Rossland has set out to make it easier for communities in the region to start a heritage commission, by offering to act as a resource.
Jackie Drysdale, chair of the Rossland Heritage Commission, explained the possibilities to Regional District of Kootenay Boundary board members last week.
Currently the commission keeps a registry of heritage sites in Rossland, which includes over 30 buildings, such as the Miners’ Hall, built in 1898, and the Bank of Montreal, built between 1898 and ’99.
Drysdale said they are working on a three year plan for the restoration of the Rossland Cemetery.
She offered some steps to start to make heritage a priority in other communities.
First they need to seek out the support and leadership of local government, through an official community plan or council motion.
After that they need to identify citizens who are willing to work voluntarily.
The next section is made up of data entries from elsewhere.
Simulation summary

Sc3Ge4 (Cmcm, orthorhombic), anion: Ge / r²SCAN / ΔE_rxn for hydrolytic decomposition yielding GeH4: -2.21 eV per H₂O
Pd4AuB (C2/m), (111) surface / r²SCAN / specific surface energy: 1.5 J/m^2
AlGeSe3 (P-31m, trigonal), (0001) facet / r2SCAN+D4 / ionization potential: 6.1 eV
ordered Hg0.25Cd0.75Se (P-43m, cubic) / r2SCAN+rVV10 / net magnetic moment μ: 0.0 μB/atom
ordered Mg0.25Zn0.75Se (P-43m, cubic), (100) facet / r²SCAN / specific surface energy: 0.6 J/m^2
Er2Mo2Si2C (C2/m, monoclinic) / r²SCAN (remark: 4f moments left out) / net magnetic moment μ: 0.0 μB/atom
BaNiIn2 (Cmcm, orthorhombic) / r²SCAN / ΔE_f: -0.4 eV per atom
Zr3P (P42/n), (001) surface / r²SCAN / vacuum work function: 3.8 eV
Ag2CdSiTeSe3 (Cm) / r²SCAN / electronic contribution to the dielectric constant from r2SCAN: 7.73
Ti2Ni3Cu3 (Pmm2, orthorhombic) / r²SCAN / K_0: 184 GPa
ordered Mg0.5Hg0.5F2 (P2_1/c, monoclinic) / r²SCAN / net magnetic moment μ: 0.0 μB/atom
AgZn(SeO4)2 (C2/m, monoclinic) / r2SCAN, with HSE06's ε∞ / static relative permittivity: 9
CoSn(BO3)2 (R-3) / r2SCAN+U (remark: the magnetic order is undecided) / net magnetic moment μ: 0.3 μB/atom [experimental value: saturation moment per atom 0.213 μB (powder, in a saturating field, 1.8 K, saturation magnetization in fields up to 14 T)]
IrVO5 (C2/c, monoclinic) / r2SCAN+DMFT at 600 K with no U on the anions, paramagnetic, from the conductivity under 0.5 eV / effective plasma frequency ω_p from the DMFT optical spectral weight below 0.5 eV: 3.04 eV
Y2HfO5 (Cmcm, orthorhombic) / DD-RSH-CAM with spin-orbit coupling / calculated difference between the lowest direct and fundamental band gaps (E_dir − E_g) in DD-RSH-CAM: 0.12 eV
Y4As3 (R-3m) / r2SCAN+D4 / mean atomic volume: 27 Å³/atom
Cu4AuAl (C2/m), (110) surface / r²SCAN / vacuum work function: 4.5 eV
Sc5Ge3 (P6_3/mcm, hexagonal) / r²SCAN / ρ_ph(300 K) along the best-conducting direction (r2SCAN, SOC-corrected where applicable): 85.27 μΩ cm
2H-tungsten diselenide / r²SCAN / electronic contribution to the dielectric constant from r2SCAN: 11.71
Cu2ZnSiSe3S (P1, triclinic), temperature: 900, bands: hse06, carriers: holes, doping: 19 / phonons at Γ and the response to a field (r2SCAN) / total (electronic + ionic) dielectric constant passed to AMSET: 10.1 / effective polar phonon frequency in energy units: 33 meV
ordered CdSnSb0.5P1.5 (C2, monoclinic) / phonons at Γ and the response to a field (r2SCAN+rVV10) / total (electronic + ionic) dielectric constant passed to AMSET: 15.1 / effective polar phonon frequency in energy units: 34 meV
ScTe5 (P-1, triclinic) / HSE06 / calculated direct gap E_g^dir: 0.72 eV
MnMo2S4 (C2/m, monoclinic) / HSE06 / calculated direct gap E_g^dir: 1.10 eV
layered perovskite Ca3Ti2O7 / DD-r2SCANH / calculated energy band gap: 4.7 eV [experimental value: band gap 3.94 eV (single crystal, 300 K, optical absorption)]
CuAu-I ordered In0.5Ga0.5As (P-4m2, tetragonal), temperature: 300, mass of: In, mass: 69.7 / Boltzmann equation in r2SCAN, with In's mass set to 69.7 / wave-like tunneling fraction of the lattice thermal conductivity at 300 K from the Boltzmann transport equation in r2SCAN with the mass of one element altered: 0.23 % / relative weight of four-phonon processes in the scattering of heat-conducting phonons at 300 K after changing the mass of one atomic species (r2SCAN Boltzmann transport): 12.2 % / phonon mean free path at 50% cumulative lattice thermal conductivity at 300 K (BTE, r2SCAN, one element's mass changed): 198.7 nm / lattice thermal conductivity along the a axis at 300 K from the Boltzmann transport equation in r2SCAN with the atomic mass of one element changed: 27.21 W/mK / r2SCAN lattice thermal conductivity κ_lat in the b direction at 300 K from the Boltzmann transport equation with one element's mass altered: 27.21 W/mK / r²SCAN Boltzmann transport lattice thermal conductivity κ_lat along c at 300 K with an artificial mass for one element: 24.54 W/mK
Mn7GeN2 (P4/mmm) / r²SCAN / net magnetic moment μ: 0.3 μB/atom
osmium digermanide (C2/m, monoclinic), (20-1) facet / r²SCAN / specific surface energy: 1.2 J/m^2
Ti5N4 (I4/m, tetragonal) / r²SCAN / mean atomic volume: 10 Å³/atom
Sr3ThSe7 (Imm2, orthorhombic) / phonons at Γ and the response to a field (r2SCAN+rVV10) / total (electronic + ionic) dielectric constant passed to AMSET: 12.3 / effective polar phonon frequency in energy units: 22 meV
LiAlSnSe4 (I-4, tetragonal), (211) facet / r2SCAN+rVV10 (remark: perhaps lowered by a distortion) / specific surface energy: 0.6 J/m^2
Sc6MoO12 (R-3, rhombohedral), (0001) facet / r²SCAN / specific surface energy: 0.8 J/m^2
Ca2Cu3Ga6 (P-62m, hexagonal) / r²SCAN / net magnetic moment μ: 0.0 μB/atom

She said there is also opportunity to use existing societies to help with this.
Next is to call on the provincial heritage branch for help in evaluating your communities heritage.
Drysdale said that while a regional heritage commission is desirable as a way of seeing the common and unique themes of the heritage of our region, it would be premature at this time to go ahead add a new function to the regional district.
“You need to move forward at the local level first,” she said. “Let the goal be a regional heritage commission made up of informed individuals of their own communities to then talk about the possible efficiencies.”
Drysdale touched on grant opportunities as well.
“If you want to go for grants in the province, particularly the Heritage Legacy Grant, then you have to have a registry, you have to go identify that building or site as being really important to the community,” she explained, adding that because other bodies that deliver assistance are starting to work with the same parameters, its even more important to start a registry early.
She said there are also tools that can help once the restoration begins, since the tax can then be held at the same level for the next five or 10 years despite the improvements that would drive a the value up.
“I hope that as a board, and back to councils, that we might get some motions in place,” Drysdale said. “Heritage is only moving forward in terms of visibility.”
Kathy Wallace, Rossland’s representative on the board, echoed the invitation to get advice from the Rossland Heritage Commission.
“If any other communities do have questions, then Jackie and her crew are able to answer them,”Wallace said.